Automation of Pivot Sprinkler Irrigation Systems to More Efficiently Utilize Rainfall and Irrigation Water
C. W. Wendt, J. R. Runkles, M. D. Gerst, H. P. Harbert, III, R. B. Hutmacher
A study was conducted to develop automated pivot sprinkler irrigation systems and determine if such systems use less water and energy than manually operated systems. The study was conducted near Earth, Texas, using irrigation systems located on producers farms.
Sensors with transmitters and receivers were constructed and tested so that the irrigation systems can be controlled by wind, soil water tension, and rainfall. The sensors can be used separately or in combination to control the irrigation systems.
For several reasons it was not possible to determine if automated systems use less water and energy than manually operated systems. The major reason was the low capacity of the wells (114 to 204 m3/hr) supplying the irrigation systems.

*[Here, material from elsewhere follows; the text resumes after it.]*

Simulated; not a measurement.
{"formula": "Pd3Au2Ga", "space_group": "Cmmm", "property": "Bader charges", "method": {"name": "r²SCAN, with Bader's analysis of the density", "program": "our DFT code", "known_error": "In our tests on over 100 crystals, our DFT code's and VASP's mean charges of an element differed by 0.01 e in the median, and by about 0.3 e at most, in perchlorates, where our DFT code's match a calculation with all the electrons."}, "notes": ["Sites are numbered by element in the order of the structure's list, and are given only where an element's atoms differ by 0.05 e or more.", "A Bader charge is not an oxidation state: in a salt it's usually smaller, and in an alloy it also counts how the atoms share the space.", "Our own script averages the atoms' charges, and gives any maximum of the density on a bond between two like atoms of a non-metal or metalloid to those atoms.", "Electrons between the atoms, as in an electride, count as an atom's unless the density has a maximum there.", "The values leave out spin–orbit coupling."], "structure": {"cell": {"a": 4.195, "b": 12.59, "c": 7.102}, "sites": [["Pd", "4k", 0, 0, 0.2585], ["Pd", "8n", 0, 0.3254, 0.2782], ["Au", "2b", 0.5, 0, 0], ["Au", "2c", 0.5, 0, 0.5], ["Au", "4i", 0, 0.1673, 0], ["Ga", "4j", 0, 0.1578, 0.5]], "relaxed_in": "r²SCAN", "starting_structure": "a calculated one from the Alexandria database"}, "values": {"mean_charges_e": {"Pd": -0.13, "Au": -0.17, "Ga": 0.73}, "charges_of_unlike_sites_e": {"Pd1": -0.08, "Pd2": -0.15, "Au1": -0.15, "Au2": -0.27, "Au3": -0.14}, "mean_basin_volumes_Å3": {"Pd": 15.6, "Au": 17.8, "Ga": 11.4}}, "ground_state": {"method": "r²SCAN", "program": "our DFT code", "energy_above_hull_meV_per_atom": 14, "magnetic_order": "none"}, "run_times": {"this_property": ["Our DFT code, r²SCAN single point with Bader charges (12 atoms, 480 k-points): 70 s on 4 vCPUs (AMD EPYC)."]}}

To meet crop water requirements and losses due to evaporation and runoff, the well capacity should be at least 284 m3/hr. Since the wells could not supply adequate water, soil water tension was out of the tensiometer range for the last 60 days of the growing season. Considerable variation in soil water tension and content was noted between irrigation systems and within quadrants of each irrigation system. Systems planted to cotton would probably be easier to automate than those planted in corn because of the lower water requirements of cotton.
The wind and rainfall controls have more promise to aid in increasing water use efficiency than controls activated by soil water sensors. Wind controls could be used during preirrigation when more time is available to apply water and rainfall controls could be an aid to producers with remotely located irrigation systems.